▸ Assignment: Using the material below, copy every line where "modulus" appears.

>>>>>

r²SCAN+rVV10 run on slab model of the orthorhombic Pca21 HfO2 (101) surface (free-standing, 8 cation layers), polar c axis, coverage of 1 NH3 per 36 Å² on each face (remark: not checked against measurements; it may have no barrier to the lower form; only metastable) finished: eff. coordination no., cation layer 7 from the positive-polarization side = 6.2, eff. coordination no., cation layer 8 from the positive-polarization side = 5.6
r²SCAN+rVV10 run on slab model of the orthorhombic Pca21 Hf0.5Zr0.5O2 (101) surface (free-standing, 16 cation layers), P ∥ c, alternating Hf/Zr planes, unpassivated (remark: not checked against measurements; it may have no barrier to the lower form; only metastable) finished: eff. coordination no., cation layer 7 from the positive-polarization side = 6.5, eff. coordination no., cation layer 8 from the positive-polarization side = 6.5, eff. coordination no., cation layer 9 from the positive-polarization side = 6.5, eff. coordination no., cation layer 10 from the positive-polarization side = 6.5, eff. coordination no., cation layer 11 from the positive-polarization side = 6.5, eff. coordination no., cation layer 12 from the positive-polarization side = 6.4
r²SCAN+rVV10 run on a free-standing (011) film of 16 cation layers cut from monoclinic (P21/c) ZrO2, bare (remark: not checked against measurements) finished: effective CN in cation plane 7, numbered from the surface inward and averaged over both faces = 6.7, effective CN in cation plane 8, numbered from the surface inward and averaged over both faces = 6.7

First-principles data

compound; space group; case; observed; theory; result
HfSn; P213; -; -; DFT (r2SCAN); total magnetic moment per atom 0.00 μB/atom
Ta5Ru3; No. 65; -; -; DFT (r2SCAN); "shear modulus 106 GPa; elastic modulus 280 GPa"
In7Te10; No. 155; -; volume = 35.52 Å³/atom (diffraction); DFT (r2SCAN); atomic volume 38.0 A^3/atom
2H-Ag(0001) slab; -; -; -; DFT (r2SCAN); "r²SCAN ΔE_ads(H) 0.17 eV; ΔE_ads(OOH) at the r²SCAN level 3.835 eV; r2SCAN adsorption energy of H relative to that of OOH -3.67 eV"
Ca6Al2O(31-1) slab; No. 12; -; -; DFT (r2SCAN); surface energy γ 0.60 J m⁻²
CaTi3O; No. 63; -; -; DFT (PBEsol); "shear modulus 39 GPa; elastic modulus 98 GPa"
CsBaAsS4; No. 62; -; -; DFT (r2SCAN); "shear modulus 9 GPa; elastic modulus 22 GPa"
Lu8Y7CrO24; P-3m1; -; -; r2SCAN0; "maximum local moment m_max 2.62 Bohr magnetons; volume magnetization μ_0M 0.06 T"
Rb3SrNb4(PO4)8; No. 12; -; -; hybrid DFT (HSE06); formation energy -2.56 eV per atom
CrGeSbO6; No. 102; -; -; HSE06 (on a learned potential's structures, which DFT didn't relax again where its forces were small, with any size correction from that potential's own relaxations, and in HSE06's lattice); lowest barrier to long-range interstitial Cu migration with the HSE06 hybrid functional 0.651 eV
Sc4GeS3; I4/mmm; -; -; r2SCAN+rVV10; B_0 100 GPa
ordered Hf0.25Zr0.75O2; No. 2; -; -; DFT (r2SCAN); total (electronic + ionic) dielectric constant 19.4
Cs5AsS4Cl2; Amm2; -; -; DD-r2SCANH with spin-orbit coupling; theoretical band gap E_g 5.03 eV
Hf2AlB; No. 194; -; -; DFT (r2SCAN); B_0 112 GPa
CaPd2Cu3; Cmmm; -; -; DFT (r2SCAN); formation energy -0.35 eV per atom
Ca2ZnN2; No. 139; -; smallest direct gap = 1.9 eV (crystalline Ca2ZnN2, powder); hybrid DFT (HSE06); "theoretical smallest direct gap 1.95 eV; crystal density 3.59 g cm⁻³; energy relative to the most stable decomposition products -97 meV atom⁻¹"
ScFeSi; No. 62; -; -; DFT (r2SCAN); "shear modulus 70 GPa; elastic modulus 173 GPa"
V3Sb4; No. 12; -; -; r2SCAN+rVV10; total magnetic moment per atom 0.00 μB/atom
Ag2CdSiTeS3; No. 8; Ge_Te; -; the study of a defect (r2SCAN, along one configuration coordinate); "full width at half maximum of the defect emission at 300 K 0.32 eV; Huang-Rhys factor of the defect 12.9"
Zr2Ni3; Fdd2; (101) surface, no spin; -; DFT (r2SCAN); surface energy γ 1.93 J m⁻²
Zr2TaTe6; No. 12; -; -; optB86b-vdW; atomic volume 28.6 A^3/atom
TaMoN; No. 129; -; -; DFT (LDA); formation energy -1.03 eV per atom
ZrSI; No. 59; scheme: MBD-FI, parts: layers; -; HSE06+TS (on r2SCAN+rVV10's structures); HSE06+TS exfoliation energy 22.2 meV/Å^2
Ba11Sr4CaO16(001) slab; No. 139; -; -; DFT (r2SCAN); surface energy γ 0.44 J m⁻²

<<<<<
>>>>>

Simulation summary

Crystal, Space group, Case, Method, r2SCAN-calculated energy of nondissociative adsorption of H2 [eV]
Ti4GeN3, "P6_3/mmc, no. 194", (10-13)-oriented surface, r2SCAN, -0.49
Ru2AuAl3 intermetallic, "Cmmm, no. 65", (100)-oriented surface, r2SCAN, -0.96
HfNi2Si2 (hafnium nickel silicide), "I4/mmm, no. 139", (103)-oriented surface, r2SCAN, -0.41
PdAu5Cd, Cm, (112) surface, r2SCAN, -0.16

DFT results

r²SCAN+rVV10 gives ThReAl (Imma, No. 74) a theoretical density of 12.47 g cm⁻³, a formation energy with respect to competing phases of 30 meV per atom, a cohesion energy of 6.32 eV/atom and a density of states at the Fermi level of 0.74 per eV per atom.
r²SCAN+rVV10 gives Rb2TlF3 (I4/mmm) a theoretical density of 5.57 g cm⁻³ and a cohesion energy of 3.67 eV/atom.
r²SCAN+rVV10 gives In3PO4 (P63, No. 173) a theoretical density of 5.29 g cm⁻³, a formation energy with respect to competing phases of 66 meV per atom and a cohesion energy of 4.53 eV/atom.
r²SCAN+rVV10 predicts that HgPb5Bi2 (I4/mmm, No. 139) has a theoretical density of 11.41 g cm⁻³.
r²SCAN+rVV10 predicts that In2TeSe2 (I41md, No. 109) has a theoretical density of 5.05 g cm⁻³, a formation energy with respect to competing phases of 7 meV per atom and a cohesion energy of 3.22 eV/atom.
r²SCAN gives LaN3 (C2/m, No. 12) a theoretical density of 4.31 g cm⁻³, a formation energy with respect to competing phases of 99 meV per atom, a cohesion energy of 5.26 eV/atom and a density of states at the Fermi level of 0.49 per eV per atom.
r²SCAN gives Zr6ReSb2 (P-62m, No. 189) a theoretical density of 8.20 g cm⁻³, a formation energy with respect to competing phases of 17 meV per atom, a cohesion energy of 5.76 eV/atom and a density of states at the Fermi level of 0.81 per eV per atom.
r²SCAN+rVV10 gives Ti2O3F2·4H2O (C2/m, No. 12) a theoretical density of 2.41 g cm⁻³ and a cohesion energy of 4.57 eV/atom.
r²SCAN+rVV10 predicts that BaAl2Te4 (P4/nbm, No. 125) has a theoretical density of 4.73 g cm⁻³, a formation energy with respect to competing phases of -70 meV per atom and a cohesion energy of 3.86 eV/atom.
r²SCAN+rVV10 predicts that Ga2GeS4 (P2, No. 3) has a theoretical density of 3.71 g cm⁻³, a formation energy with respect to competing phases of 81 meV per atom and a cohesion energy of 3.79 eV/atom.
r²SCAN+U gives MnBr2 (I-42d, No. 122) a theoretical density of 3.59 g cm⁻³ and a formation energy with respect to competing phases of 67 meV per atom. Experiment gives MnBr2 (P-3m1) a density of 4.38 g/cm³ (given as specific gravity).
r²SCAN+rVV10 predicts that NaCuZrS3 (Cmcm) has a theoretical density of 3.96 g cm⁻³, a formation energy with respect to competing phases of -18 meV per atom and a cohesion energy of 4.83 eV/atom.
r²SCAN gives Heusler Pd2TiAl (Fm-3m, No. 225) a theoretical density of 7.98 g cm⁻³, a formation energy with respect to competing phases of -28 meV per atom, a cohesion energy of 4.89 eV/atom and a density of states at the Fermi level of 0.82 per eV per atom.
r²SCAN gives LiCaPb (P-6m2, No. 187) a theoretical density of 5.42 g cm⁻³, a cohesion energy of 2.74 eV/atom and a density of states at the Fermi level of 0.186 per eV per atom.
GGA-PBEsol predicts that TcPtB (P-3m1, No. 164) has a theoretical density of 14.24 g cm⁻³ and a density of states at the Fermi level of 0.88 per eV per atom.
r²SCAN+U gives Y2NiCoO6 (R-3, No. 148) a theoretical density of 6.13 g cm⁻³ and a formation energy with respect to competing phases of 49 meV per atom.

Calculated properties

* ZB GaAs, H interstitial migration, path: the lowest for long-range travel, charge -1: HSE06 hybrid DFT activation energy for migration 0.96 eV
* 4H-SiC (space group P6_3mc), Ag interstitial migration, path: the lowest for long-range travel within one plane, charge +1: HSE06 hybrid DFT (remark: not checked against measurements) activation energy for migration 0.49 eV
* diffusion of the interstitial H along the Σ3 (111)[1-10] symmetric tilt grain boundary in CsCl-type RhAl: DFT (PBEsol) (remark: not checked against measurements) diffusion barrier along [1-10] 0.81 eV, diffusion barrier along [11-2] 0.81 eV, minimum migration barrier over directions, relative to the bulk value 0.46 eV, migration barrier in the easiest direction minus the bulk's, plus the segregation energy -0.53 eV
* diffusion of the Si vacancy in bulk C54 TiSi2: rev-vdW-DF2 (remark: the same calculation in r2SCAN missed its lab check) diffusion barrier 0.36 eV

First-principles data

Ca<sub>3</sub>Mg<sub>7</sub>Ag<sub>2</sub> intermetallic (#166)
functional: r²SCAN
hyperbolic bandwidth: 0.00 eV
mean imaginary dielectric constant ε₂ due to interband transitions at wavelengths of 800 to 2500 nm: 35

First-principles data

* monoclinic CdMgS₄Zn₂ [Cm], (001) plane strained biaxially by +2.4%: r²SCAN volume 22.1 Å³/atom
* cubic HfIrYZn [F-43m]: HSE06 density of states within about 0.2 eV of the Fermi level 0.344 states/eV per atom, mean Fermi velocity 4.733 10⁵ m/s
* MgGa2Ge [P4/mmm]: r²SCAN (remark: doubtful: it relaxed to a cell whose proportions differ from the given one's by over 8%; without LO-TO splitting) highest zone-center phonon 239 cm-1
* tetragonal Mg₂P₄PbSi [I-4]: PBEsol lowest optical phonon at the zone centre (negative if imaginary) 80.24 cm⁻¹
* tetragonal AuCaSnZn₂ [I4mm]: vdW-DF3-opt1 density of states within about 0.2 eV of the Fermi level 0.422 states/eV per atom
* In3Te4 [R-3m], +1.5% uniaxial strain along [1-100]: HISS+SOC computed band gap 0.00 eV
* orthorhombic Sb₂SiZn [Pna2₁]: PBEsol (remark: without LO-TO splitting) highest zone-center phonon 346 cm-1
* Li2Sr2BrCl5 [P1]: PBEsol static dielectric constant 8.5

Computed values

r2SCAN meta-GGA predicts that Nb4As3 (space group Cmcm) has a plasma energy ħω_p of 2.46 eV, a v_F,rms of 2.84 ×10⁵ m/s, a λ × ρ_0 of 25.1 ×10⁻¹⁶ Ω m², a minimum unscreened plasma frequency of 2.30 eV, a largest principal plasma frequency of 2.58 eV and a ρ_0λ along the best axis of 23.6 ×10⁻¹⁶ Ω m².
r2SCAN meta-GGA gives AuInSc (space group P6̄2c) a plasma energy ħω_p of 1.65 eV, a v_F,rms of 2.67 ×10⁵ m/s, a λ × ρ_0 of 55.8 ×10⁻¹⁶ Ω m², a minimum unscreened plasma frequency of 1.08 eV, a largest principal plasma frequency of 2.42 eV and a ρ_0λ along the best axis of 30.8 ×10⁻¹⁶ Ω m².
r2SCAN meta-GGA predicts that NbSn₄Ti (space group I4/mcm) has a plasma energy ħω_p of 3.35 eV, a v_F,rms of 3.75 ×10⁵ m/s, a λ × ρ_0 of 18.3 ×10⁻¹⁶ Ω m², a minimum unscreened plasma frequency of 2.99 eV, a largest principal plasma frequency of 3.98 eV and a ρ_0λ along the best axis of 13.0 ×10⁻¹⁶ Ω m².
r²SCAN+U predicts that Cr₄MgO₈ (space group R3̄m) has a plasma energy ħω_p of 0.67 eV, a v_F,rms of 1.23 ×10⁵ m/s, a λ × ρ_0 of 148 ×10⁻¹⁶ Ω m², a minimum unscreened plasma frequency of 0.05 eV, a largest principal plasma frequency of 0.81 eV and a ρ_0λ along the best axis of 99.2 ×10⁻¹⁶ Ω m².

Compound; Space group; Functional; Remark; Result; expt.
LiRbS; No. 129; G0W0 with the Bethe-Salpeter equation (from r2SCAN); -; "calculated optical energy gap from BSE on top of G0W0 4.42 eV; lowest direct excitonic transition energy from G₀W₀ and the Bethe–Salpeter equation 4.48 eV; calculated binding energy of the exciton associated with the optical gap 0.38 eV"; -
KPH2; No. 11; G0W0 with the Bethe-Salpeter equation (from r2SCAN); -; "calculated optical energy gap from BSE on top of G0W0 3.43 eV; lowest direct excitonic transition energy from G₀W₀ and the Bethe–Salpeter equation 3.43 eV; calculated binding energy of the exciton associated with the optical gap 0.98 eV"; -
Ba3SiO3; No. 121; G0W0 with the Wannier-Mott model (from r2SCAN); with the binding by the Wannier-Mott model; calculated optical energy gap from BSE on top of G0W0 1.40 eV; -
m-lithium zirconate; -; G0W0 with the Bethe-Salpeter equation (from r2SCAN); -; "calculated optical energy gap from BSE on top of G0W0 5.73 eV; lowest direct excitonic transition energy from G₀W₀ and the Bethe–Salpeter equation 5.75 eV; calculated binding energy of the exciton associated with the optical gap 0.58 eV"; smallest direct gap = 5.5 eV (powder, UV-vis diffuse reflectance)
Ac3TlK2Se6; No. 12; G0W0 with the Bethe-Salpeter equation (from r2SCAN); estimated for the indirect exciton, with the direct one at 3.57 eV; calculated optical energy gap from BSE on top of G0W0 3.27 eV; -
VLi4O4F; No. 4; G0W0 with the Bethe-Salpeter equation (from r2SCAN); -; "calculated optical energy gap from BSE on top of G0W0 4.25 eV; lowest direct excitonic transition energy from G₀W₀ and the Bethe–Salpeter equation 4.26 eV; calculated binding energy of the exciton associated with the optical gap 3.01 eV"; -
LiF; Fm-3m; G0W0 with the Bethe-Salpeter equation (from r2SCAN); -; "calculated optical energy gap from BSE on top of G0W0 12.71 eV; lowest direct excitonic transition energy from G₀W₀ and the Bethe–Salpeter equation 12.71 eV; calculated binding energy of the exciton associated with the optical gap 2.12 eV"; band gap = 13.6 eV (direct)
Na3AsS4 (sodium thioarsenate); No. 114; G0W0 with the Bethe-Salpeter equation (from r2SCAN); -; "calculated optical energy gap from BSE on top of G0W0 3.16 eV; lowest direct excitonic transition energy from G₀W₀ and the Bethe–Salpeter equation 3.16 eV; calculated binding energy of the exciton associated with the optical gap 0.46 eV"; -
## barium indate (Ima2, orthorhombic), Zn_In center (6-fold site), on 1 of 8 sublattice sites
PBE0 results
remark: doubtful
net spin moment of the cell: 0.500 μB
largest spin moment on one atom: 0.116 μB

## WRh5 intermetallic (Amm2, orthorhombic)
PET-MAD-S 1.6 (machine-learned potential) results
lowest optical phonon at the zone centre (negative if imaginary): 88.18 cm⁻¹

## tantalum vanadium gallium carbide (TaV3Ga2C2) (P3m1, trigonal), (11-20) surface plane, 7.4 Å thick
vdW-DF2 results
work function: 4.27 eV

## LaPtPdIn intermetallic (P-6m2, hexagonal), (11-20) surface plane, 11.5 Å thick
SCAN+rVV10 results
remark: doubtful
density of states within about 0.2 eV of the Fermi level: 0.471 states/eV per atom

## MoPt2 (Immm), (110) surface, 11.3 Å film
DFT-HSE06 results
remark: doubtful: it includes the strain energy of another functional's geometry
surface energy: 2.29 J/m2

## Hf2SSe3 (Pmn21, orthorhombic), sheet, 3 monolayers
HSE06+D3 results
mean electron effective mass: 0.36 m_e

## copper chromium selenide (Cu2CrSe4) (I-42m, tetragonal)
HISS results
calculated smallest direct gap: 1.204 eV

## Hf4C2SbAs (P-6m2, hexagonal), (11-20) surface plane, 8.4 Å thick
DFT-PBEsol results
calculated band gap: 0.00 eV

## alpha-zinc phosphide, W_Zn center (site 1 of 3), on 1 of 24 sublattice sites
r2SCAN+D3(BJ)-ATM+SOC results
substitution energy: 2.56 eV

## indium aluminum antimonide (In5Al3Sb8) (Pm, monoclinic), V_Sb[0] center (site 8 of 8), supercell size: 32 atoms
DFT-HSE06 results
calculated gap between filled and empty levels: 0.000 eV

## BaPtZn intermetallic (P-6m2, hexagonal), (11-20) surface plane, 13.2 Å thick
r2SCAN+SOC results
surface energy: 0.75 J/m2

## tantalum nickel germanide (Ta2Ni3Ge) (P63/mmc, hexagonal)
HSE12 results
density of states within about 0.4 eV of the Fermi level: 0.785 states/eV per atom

<<<<<
>>>>>

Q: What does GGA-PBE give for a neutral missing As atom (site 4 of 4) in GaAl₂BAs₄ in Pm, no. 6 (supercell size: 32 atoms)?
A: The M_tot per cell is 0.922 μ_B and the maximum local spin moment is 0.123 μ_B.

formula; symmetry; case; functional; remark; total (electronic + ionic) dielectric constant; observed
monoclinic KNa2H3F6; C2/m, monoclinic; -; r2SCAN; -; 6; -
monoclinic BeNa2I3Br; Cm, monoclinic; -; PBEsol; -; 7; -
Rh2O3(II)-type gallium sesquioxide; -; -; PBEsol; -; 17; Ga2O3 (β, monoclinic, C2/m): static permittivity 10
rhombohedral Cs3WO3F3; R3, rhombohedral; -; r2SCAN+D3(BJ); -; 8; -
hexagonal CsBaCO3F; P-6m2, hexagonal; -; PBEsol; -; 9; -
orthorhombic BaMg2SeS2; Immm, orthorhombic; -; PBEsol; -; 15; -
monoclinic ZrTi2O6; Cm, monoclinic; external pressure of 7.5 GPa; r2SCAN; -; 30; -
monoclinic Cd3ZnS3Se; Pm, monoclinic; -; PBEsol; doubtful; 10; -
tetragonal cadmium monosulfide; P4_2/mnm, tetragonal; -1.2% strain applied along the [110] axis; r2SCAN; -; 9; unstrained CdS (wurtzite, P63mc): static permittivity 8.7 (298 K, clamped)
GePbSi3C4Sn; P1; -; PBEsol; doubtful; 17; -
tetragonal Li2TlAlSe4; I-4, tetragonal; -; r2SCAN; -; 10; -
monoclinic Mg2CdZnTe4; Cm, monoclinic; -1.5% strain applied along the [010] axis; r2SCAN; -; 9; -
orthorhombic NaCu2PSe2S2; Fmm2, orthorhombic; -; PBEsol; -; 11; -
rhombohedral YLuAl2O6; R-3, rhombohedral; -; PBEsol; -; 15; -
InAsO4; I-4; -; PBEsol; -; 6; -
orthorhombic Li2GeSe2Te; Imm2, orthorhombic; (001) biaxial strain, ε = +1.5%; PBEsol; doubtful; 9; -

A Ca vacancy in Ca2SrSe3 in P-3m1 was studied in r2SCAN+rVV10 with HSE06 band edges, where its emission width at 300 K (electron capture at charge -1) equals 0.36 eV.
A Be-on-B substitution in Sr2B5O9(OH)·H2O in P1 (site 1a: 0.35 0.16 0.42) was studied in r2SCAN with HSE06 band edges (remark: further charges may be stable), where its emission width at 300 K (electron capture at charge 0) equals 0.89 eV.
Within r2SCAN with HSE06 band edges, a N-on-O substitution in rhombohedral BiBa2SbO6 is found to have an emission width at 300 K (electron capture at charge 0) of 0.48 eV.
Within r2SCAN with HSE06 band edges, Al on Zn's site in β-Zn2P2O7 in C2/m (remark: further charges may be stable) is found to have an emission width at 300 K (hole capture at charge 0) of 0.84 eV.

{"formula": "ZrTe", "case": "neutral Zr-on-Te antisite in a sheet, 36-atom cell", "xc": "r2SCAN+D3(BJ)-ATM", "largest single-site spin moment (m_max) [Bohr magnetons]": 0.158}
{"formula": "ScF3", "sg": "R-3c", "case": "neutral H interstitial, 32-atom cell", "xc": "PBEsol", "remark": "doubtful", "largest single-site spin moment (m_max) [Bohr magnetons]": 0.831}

<<<<<

▸ Expected answer:
Ta5Ru3; No. 65; -; -; DFT (r2SCAN); "shear modulus 106 GPa; elastic modulus 280 GPa"
CaTi3O; No. 63; -; -; DFT (PBEsol); "shear modulus 39 GPa; elastic modulus 98 GPa"
CsBaAsS4; No. 62; -; -; DFT (r2SCAN); "shear modulus 9 GPa; elastic modulus 22 GPa"
ScFeSi; No. 62; -; -; DFT (r2SCAN); "shear modulus 70 GPa; elastic modulus 173 GPa"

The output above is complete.